• **PROMPT**: Below are the records; count how many of their lines carry "negative" and give only the number.

• **TASK INPUTS**:
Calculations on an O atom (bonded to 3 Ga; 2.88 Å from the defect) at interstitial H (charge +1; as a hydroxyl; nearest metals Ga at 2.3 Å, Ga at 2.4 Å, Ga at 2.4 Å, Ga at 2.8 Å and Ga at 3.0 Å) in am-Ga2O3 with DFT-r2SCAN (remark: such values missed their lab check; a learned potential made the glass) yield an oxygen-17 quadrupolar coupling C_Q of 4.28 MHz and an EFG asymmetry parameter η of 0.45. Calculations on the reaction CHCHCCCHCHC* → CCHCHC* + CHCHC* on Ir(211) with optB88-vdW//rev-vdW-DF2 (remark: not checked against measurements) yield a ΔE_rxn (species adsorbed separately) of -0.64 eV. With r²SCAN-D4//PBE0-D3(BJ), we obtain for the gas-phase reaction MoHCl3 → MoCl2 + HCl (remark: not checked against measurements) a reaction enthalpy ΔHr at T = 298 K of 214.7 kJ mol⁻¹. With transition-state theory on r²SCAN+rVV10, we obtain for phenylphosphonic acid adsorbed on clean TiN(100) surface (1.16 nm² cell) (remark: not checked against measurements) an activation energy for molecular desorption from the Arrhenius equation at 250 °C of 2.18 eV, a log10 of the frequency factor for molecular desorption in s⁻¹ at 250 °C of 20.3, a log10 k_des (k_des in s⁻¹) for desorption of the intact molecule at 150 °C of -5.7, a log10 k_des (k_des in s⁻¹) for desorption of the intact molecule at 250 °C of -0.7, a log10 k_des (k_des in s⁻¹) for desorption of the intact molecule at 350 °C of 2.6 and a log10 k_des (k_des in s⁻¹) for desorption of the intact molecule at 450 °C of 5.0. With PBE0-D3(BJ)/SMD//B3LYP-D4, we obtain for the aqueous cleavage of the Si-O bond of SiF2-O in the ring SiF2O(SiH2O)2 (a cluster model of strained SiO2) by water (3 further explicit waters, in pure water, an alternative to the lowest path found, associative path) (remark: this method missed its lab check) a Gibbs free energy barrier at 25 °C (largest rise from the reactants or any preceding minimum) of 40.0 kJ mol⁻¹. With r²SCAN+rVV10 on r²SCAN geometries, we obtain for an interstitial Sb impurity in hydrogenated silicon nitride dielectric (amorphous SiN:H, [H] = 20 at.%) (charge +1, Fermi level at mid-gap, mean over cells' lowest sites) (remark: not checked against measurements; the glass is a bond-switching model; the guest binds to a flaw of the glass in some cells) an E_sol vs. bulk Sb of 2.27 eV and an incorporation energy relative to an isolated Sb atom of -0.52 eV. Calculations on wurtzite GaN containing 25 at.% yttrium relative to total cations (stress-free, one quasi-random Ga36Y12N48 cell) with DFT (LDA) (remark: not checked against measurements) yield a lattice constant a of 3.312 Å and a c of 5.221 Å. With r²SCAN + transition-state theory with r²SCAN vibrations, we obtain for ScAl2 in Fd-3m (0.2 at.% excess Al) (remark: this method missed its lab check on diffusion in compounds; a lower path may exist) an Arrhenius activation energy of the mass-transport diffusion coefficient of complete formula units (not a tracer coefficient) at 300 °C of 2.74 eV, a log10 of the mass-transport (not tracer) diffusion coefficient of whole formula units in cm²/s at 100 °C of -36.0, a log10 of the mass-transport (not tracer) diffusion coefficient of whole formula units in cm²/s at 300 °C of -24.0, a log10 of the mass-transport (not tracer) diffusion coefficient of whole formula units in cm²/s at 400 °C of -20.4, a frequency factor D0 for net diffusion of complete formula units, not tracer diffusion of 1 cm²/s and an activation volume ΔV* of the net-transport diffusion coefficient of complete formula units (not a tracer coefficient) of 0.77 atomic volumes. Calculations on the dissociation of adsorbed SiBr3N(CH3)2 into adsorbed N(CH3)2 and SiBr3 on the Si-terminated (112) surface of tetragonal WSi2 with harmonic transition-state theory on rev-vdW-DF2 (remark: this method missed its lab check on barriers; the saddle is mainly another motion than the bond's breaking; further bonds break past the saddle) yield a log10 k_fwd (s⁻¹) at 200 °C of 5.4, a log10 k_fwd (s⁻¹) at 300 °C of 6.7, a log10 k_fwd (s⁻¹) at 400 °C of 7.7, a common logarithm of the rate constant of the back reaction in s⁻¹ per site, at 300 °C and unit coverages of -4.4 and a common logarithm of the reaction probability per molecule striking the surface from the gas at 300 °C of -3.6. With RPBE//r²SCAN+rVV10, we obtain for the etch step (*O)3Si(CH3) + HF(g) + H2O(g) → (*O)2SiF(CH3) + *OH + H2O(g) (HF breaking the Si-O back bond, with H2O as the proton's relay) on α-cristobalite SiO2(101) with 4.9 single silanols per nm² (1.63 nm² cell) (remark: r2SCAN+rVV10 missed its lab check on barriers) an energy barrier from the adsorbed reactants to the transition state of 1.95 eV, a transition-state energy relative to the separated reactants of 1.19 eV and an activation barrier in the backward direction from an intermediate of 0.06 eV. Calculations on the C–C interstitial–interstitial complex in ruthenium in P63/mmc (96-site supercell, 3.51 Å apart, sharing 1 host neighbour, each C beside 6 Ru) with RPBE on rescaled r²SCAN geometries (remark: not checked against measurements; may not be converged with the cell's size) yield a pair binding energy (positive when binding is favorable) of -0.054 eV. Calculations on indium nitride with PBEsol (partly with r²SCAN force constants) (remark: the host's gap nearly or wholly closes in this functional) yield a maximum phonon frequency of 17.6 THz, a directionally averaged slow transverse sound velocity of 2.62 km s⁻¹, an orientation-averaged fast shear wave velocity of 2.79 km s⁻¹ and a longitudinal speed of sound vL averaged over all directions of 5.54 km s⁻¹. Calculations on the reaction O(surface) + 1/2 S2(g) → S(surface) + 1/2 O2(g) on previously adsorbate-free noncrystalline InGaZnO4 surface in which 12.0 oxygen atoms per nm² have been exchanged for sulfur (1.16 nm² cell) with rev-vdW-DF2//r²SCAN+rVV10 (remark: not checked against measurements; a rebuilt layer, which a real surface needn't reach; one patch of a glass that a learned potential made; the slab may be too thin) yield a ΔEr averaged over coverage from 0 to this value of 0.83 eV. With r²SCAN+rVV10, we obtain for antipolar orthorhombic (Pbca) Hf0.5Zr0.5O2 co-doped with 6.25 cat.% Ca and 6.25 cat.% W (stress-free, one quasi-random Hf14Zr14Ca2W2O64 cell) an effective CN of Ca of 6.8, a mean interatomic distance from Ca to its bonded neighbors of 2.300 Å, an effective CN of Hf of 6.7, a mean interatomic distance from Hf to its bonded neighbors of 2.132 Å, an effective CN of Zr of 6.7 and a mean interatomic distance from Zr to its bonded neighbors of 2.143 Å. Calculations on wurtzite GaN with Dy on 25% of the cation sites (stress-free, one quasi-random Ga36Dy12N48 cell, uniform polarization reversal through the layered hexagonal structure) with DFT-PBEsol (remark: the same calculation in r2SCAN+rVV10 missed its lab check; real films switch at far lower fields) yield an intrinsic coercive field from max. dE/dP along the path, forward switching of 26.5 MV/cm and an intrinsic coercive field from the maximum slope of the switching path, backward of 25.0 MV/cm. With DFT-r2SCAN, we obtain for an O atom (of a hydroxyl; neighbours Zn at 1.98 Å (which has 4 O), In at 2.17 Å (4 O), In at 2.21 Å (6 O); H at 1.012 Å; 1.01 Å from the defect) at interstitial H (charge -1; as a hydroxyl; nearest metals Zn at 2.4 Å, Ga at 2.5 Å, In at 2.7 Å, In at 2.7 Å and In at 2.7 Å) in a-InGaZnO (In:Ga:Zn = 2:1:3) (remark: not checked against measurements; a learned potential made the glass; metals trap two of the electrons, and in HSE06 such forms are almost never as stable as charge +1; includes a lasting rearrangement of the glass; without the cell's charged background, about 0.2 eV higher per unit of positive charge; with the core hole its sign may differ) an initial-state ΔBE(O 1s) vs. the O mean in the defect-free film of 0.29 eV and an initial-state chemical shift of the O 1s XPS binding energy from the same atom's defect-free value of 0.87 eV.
* * *
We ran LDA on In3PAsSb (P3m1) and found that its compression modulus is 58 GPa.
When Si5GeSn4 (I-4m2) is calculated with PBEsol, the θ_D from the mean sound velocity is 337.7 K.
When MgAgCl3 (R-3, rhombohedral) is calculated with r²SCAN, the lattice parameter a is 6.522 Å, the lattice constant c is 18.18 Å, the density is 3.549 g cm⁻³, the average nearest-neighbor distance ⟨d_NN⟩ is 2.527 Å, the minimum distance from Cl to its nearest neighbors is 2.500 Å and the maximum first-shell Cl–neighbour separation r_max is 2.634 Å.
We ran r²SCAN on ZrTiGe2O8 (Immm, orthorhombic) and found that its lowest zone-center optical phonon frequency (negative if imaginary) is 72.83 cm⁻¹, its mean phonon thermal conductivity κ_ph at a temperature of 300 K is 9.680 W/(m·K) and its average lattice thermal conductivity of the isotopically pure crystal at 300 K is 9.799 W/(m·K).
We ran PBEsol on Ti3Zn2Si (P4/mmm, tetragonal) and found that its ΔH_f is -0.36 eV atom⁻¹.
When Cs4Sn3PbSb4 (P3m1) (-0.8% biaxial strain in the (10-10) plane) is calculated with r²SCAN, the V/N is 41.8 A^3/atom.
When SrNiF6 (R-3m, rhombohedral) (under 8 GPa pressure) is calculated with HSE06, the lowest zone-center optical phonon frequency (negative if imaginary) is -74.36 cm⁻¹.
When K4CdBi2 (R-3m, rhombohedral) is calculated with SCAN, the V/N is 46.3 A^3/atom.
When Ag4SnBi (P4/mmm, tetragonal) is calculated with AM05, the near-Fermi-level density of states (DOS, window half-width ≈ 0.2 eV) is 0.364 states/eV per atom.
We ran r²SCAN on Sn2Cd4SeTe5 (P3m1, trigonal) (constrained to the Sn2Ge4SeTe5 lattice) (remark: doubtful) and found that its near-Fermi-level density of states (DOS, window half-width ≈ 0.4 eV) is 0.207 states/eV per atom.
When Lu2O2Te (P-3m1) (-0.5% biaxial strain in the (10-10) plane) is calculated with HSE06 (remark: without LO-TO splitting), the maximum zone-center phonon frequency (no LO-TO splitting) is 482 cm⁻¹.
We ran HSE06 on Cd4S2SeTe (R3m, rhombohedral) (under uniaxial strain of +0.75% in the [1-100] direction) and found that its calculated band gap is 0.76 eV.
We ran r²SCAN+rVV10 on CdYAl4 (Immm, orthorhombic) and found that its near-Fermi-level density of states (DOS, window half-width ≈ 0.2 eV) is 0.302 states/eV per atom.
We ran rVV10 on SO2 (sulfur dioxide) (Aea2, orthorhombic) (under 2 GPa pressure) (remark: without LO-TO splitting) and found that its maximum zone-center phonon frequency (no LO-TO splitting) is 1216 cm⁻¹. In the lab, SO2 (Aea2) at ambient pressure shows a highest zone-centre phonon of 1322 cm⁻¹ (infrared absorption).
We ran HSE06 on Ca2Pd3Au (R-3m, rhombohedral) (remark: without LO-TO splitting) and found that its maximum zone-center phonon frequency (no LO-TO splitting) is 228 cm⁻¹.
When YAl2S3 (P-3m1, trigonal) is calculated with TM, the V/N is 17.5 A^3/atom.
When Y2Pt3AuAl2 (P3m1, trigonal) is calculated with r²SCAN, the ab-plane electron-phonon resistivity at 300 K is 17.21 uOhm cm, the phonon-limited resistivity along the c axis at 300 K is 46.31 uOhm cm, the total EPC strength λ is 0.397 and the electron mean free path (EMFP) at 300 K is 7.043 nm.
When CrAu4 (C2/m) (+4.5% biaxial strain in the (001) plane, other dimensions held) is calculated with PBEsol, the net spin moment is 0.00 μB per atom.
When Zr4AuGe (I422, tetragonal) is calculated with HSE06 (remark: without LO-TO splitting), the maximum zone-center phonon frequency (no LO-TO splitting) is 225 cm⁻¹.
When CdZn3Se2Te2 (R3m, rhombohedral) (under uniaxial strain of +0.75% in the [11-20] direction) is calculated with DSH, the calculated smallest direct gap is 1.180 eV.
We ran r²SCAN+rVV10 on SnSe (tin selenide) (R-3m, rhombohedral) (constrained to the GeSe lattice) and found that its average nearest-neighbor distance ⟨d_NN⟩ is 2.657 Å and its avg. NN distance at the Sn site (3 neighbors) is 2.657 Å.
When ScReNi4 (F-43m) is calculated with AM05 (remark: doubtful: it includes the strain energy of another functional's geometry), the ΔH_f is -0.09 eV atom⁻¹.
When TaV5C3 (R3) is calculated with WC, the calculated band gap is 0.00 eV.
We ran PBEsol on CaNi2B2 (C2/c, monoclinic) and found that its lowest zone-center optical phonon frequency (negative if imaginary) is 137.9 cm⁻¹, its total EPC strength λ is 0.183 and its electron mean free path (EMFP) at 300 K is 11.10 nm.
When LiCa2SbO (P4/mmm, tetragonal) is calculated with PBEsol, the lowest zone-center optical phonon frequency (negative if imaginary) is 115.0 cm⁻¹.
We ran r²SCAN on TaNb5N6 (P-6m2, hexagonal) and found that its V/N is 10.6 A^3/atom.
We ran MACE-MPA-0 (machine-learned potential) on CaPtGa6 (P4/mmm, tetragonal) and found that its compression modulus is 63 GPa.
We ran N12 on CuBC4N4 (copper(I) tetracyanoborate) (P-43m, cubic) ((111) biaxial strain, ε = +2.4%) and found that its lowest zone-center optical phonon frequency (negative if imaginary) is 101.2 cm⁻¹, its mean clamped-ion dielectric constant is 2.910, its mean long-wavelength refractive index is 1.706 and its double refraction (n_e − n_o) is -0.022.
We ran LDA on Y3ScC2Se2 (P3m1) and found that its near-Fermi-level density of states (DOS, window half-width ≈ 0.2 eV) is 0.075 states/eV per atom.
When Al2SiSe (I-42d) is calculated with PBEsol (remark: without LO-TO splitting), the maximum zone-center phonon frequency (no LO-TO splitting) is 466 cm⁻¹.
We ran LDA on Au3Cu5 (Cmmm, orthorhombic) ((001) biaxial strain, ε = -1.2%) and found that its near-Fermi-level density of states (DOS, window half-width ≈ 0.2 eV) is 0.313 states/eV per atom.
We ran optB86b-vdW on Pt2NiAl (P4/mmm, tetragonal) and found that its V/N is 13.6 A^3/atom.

• **EXERCISE OUTPUT**: 5